A way of quantifying the prediction strength is by looking at the R² values.

Code

get_r2 <- function(f, df) {lm(f, df) %>% glance() %>% pull(r.squared)}
calc_r2 <- function(df){
  tibble(
    transformation = c(
      "q ~ untransformed",
      "q ~ log_plus1",
      "q ~ log_plus_scale",
      "q ~ square_root",
      "q ~ power_1_4",
      "q ~ inverse_hyperbolic_sine",
      "q ~ yeo_johnson")) %>%
    rowwise() |> 
    mutate("R<sup>2</sup>" = get_r2(transformation, df))
}
calc_r2(dfo)

transformation	R²
q ~ untransformed	0.879
q ~ log_plus1	1
q ~ log_plus_scale	0.9943
q ~ square_root	0.9648
q ~ power_1_4	0.9908
q ~ inverse_hyperbolic_sine	1
q ~ yeo_johnson	0.9997

All the transformations have a good fit for the data without noise added, with the log models performing best.

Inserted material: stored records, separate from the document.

Al 16.108 6.876 5.886
Al 9.338 7.499 5.894
P 16.12 9.247 5.856
Al 11.613 10.458 5.897
Al 29.564 -3.303 6.028
P 22.822 -0.44 5.964
P 15.976 -0.34 6.017
Al 25.096 0.321 6.005
Al 18.255 0.423 5.969
Al 11.726 0.768 6.141
P 29.462 -0.867 6.188
P 9.457 0.7 6.19
Al 31.461 -0.051 7.187
Al 7.693 1.65 7.449
P 5.678 -1.929 7.504
Al 35.426 2 7.519
Al 21.377 -18.462 7.642
P 33.157 -1.647 7.554
Al 3.484 -1.168 7.583
Al 37.561 -1.147 7.599
P 3.407 1.165 7.612
P 37.588 1.193 7.567
P 35.238 4.312 7.633
P 23.997 15.345 7.647
P 19.612 18.478 7.585
P 21.442 -16.108 7.685
Al 23.683 -15.385 7.698
Al 17.056 -15.313 7.671
P 17.022 -12.967 7.714
P 23.731 -13.049 7.745
Al 12.47 -12.632 7.71
Al 19.257 -12.176 7.729
P 12.542 -10.249 7.727
P 8.19 -7.756 7.703
Al 10.309 -6.557 7.711
Al 5.813 -4.232 7.664
P 10.364 -4.153 7.719
Al 32.961 -3.954 7.726
P 8.078 3.934 7.673
Al 30.659 4.247 7.688
P 30.705 6.654 7.69
P 26.342 9.197 7.724
Al 28.485 10.325 7.695
P 21.796 12.188 7.706
Al 17.305 13.047 7.725
Al 24.029 12.998 7.687
P 17.325 15.388 7.676
Al 19.565 16.124 7.655
Al 14.717 -9.197 7.753

A clean dipole's atoms and cell (156 Al and 156 P atoms), relaxed in r2SCAN:
312
Lattice="20.1792 -20.4507 -0.0798 20.2784 20.4507 -0.0692 0 0 7.7474" pbc="T T T"
Al 25.772 -12.483 -0.071
Al 21.273 -9.069 -0.059
Al 25.971 6.793 -0.084
P 25.78 -10.123 -0.049
Al 28.091 -9.624 -0.031
P 28.066 -7.228 -0.019
P 21.302 -6.704 -0.034
Al 30.356 -6.677 -0.001
Al 23.59 -6.026 -0.021
Al 16.746 -5.926 -0.047
P 23.631 -3.637 0.009
P 16.777 -3.541 -0.017
Al 25.926 -2.955 0.024
Al 12.276 -2.872 -0.011
Al 19.053 -2.756 -0.003
P 19.092 -0.375 0.038
Al 21.374 0.37 0.044
Al 7.41 1.748 0.046
P 21.427 2.755 0.011
P 28.33 2.773 -0.024
P 14.503 2.853 0.049
Al 23.714 3.53 -0.003
Al 16.798 3.592 0.021
P 7.729 4.026 -0.001
P 23.727 5.924 -0.046
P 16.857 5.981 0.005
Al 19.144 6.692 -0.022
Al 12.386 7.127 0.036
P 19.18 9.064 -0.047
P 12.376 9.526 0.036
Al 14.672 10.074 -0.011
P 14.682 12.437 -0.034
P 30.352 -4.27 0.067
P 25.914 -0.517 0.109
Al 14.549 0.419 0.054
Al 10.09 4.131 0.068
P 10.107 6.557 0.052
P 12.343 -0.453 0.186
Al 28.182 0.226 0.217
P 9.332 0.458 0.449
Al 31.866 1.591 1.337
P 8.556 -1.233 1.633
Al 34.075 -1.089 1.625
P 34.136 1.211 1.59
Al 36.084 -4.263 1.746
P 36.23 -1.935 1.671
Al 38.294 2.01 1.667
P 31.59 3.853 1.748
Al 33.731 4.901 1.715
P 20.182 -19.272 1.766
P 17.913 -16.088 1.787
Al 20.117 -15.296 1.804
P 13.413 -13.21 1.819
P 20.121 -12.947 1.835
Al 15.612 -12.27 1.826
P 15.627 -9.904 1.848
Al 11.137 -9.593 1.824
P 11.216 -7.2 1.805
P 33.785 -4.81 1.784
P 6.783 -4.749 1.823
Al 8.914 -3.625 1.751
P 2.268 -1.972 1.835
Al 6.232 -1.074 1.761
Al 29.216 7.289 1.777
P 29.293 9.681 1.779
Al 24.837 9.931 1.826
P 24.865 12.314 1.803
Al 20.334 12.962 1.834
Al 27.041 13.337 1.772
P 20.335 15.317 1.805
Al 22.552 16.121 1.784
Al 20.343 19.278 1.771
P 26.856 -13.318 1.878
Al 22.371 -12.225 1.85
P 29.177 -10.554 1.905
P 22.39 -9.873 1.875
Al 24.682 -9.262 1.889
Al 17.866 -9.059 1.863
P 31.444 -7.611 1.922
P 24.692 -6.888 1.913
P 17.894 -6.688 1.888
Al 26.987 -6.3 1.921
Al 13.364 -6.077 1.878
Al 20.163 -5.917 1.903
P 13.396 -3.662 1.92
P 20.203 -3.542 1.932
Al 15.634 -2.757 1.926
Al 22.493 -2.818 1.948
P 6.117 1.197 1.86
Al 4.016 2.031 1.867
P 24.878 2.737 1.938
Al 20.257 3.535 1.945
Al 27.148 3.58 1.906
P 4.302 4.332 1.901
Al 6.623 4.795 1.93
P 20.296 5.914 1.916
P 27.132 6.032 1.852
Al 22.569 6.691 1.89
Al 15.747 6.833 1.944
P 22.598 9.072 1.859
P 15.774 9.214 1.925
Al 18.057 9.868 1.891
P 18.081 12.228 1.863
Al 13.584 13.295 1.906
P 26.999 -3.891 1.953
Al 29.288 -3.297 2.035
P 15.668 -0.36 2.005
P 22.522 -0.429 1.984
Al 24.794 0.33 2.026
Al 17.938 0.412 1.979
P 17.959 2.799 1.961
P 11.135 3.134 2.036
Al 13.42 3.778 1.995
P 13.461 6.197 1.973
Al 9.019 7.496 1.989
Al 11.288 10.445 1.981
Al 11.127 0.65 2.124
P 29.169 -0.86 2.208
Al 31.172 -0.056 3.204
P 9.054 -0.109 3.438
Al 35.122 1.998 3.534
P 32.876 -1.648 3.562
Al 37.281 -1.151 3.604
P 37.284 1.188 3.589
P 34.91 4.307 3.644
Al 21.157 -18.449 3.728
P 21.188 -16.095 3.744
Al 16.818 -15.308 3.724
Al 10.069 -6.556 3.739
P 10.167 -4.155 3.665
Al 32.686 -3.956 3.723
Al 7.375 1.629 3.737
Al 30.334 4.248 3.705
P 30.365 6.655 3.707
Al 32.5 7.827 3.69
Al 28.14 10.331 3.719
Al 23.693 13.007 3.743
P 23.671 15.36 3.723
Al 19.23 16.113 3.739
P 19.276 18.468 3.692
Al 23.413 -15.349 3.766
P 16.775 -12.966 3.759
P 23.466 -13.017 3.792
Al 25.767 -12.468 3.812
Al 19.004 -12.167 3.773
P 12.284 -10.24 3.768
P 25.778 -10.113 3.828
P 19.012 -9.81 3.798
Al 28.092 -9.622 3.841
Al 14.467 -9.207 3.789
Al 21.274 -9.069 3.812
P 7.942 -7.738 3.771
P 14.51 -6.815 3.812
P 21.301 -6.703 3.838
Al 16.748 -5.929 3.828
Al 5.575 -4.191 3.775
Al 12.253 -2.813 3.835
P 5.493 -1.872 3.806
Al 3.265 -1.158 3.797
P 3.132 1.173 3.833
P 7.741 3.925 3.831
P 23.727 5.924 3.826
Al 25.971 6.792 3.789
P 19.182 9.065 3.828
P 25.999 9.203 3.761
Al 21.445 9.824 3.798
P 21.462 12.189 3.771
P 14.68 12.434 3.841
Al 16.968 13.031 3.8
P 16.991 15.374 3.763
P 28.067 -7.227 3.854
Al 30.357 -6.676 3.871
Al 23.59 -6.027 3.852
P 30.353 -4.27 3.94
P 23.63 -3.638 3.882
P 16.781 -3.544 3.86
Al 25.925 -2.955 3.898
Al 19.055 -2.758 3.872
P 19.101 -0.376 3.907
Al 14.497 0.438 3.95
Al 21.379 0.37 3.915
P 21.427 2.755 3.882
P 28.33 2.773 3.851
P 14.508 2.865 3.931
Al 23.714 3.53 3.87
Al 16.803 3.595 3.905
P 16.859 5.984 3.881
P 10.096 6.545 3.936
Al 19.146 6.693 3.855
Al 12.379 7.117 3.918
P 12.372 9.519 3.914
Al 14.669 10.07 3.865
P 25.912 -0.517 3.984
P 12.245 -0.356 4.041
Al 10.091 4.117 3.963
Al 28.179 0.225 4.091
Al 31.878 1.592 5.211
P 8.997 -1.178 5.359
P 36.245 -1.932 5.548
Al 34.086 -1.089 5.5
P 34.15 1.212 5.464
Al 38.26 2.015 5.539
P 20.131 -19.279 5.638
Al 36.088 -4.259 5.62
Al 8.965 -3.58 5.564
P 31.593 3.853 5.621
Al 33.734 4.9 5.587
Al 27.057 13.342 5.641
Al 20.289 19.274 5.637
P 17.904 -16.084 5.66
Al 20.109 -15.293 5.678
P 26.868 -13.333 5.736
P 13.416 -13.212 5.69
P 20.116 -12.944 5.709
Al 15.615 -12.274 5.701
Al 22.365 -12.217 5.725
P 15.63 -9.908 5.723
P 22.388 -9.867 5.749
Al 11.133 -9.585 5.707
Al 17.868 -9.061 5.737
P 11.209 -7.187 5.695
Al 13.357 -6.062 5.742
P 33.788 -4.807 5.658
P 6.829 -4.744 5.689
P 2.19 -1.99 5.695
Al 6.621 -1.043 5.696
Al 4.193 1.987 5.743
P 27.132 6.033 5.726
Al 29.214 7.292 5.653
P 22.602 9.075 5.733
P 29.291 9.685 5.655
Al 24.841 9.936 5.699
P 18.07 12.214 5.736
P 24.875 12.32 5.676
Al 20.323 12.952 5.707
P 20.319 15.307 5.679
Al 22.534 16.109 5.659
P 29.178 -10.544 5.778
Al 24.681 -9.258 5.766
P 31.446 -7.605 5.795
P 24.691 -6.885 5.788
P 17.896 -6.689 5.763
Al 26.988 -6.301 5.795
Al 20.164 -5.918 5.778
P 26.999 -3.892 5.827
P 13.377 -3.639 5.77
P 20.205 -3.543 5.807
Al 15.629 -2.754 5.796
Al 22.493 -2.818 5.821
Al 17.953 0.415 5.843
P 6.37 1.211 5.779
P 24.877 2.738 5.812
P 17.972 2.801 5.835
Al 20.265 3.538 5.819
Al 27.147 3.581 5.78
P 4.333 4.306 5.771
Al 6.648 4.772 5.773
P 20.302 5.917 5.79
P 13.418 6.128 5.849
Al 22.573 6.694 5.763
Al 15.715 6.797 5.818
P 15.756 9.186 5.799
Al 18.043 9.852 5.765
Al 13.586 13.298 5.779
Al 29.288 -3.297 5.908
P 15.691 -0.357 5.853
P 22.52 -0.429 5.86
Al 24.793 0.33 5.901
P 11.001 2.945 5.907
Al 13.327 3.681 5.867
Al 9.023 7.511 5.862
Al 11.29 10.452 5.854
P 29.168 -0.86 6.08
Al 10.943 0.301 6.158
Al 31.172 -0.055 7.069
P 32.874 -1.648 7.43
Al 35.123 1.998 7.417
P 5.433 -1.904 7.52
Al 37.287 -1.15 7.49
P 37.286 1.189 7.476
P 34.909 4.308 7.521
Al 21.151 -18.447 7.56
P 21.19 -16.094 7.609
Al 23.418 -15.35 7.621
Al 16.817 -15.309 7.602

Now let’s look at their performance when we add noise.

Code

df <- df |> get_transformations()
plotit(df)

Here we see that the log_plus1 model has a large deviation from linear caused by the 0 values. The other models perform better here. We can also see this quantified with the R² values:

Code

calc_r2(df)

transformation	R²
q ~ untransformed	0.67
q ~ log_plus1	0.3346
q ~ log_plus_scale	0.761
q ~ square_root	0.7577
q ~ power_1_4	0.6652
q ~ inverse_hyperbolic_sine	0.3213
q ~ yeo_johnson	0.7364

The log_plus_scale transformation still performs well. However, we have also assumed that we have created a perfect guess about the correct base value of $50,000. The other transformations may be more appealing, since they do not rely on this accurate guess. However, their performance may vary depending on the data range. Let’s try extending the range of q values and see what happens.

Code

df <- tibble(
  q = sample(0:300, n, replace = T),
  y = scale * 1.03^q
) %>% add_error() %>% 
  get_transformations()
df %>% plotit()

Code

calc_r2(df)

transformation	R²
q ~ untransformed	0.4801
q ~ log_plus1	0.8292
q ~ log_plus_scale	0.982
q ~ square_root	0.7511
q ~ power_1_4	0.9128
q ~ inverse_hyperbolic_sine	0.8147
q ~ yeo_johnson	0.9475

We see that with this larger data range, the strong transformations perform well, and not transforming the data performs very poorly.

Conclusion

The common method of transforming using log(value + 1) can be inaccurate, if the scale of the data is large.
The best transformations are either guessing the scale and using log(value + scale) or performing the Yeo-Johnson transformation.
Of these, guessing the scale can achieve slightly higher accuracy. However, the Yeo-Johnson transformation is likely often preferable, as it doesn’t rely on having to make an accurate guess.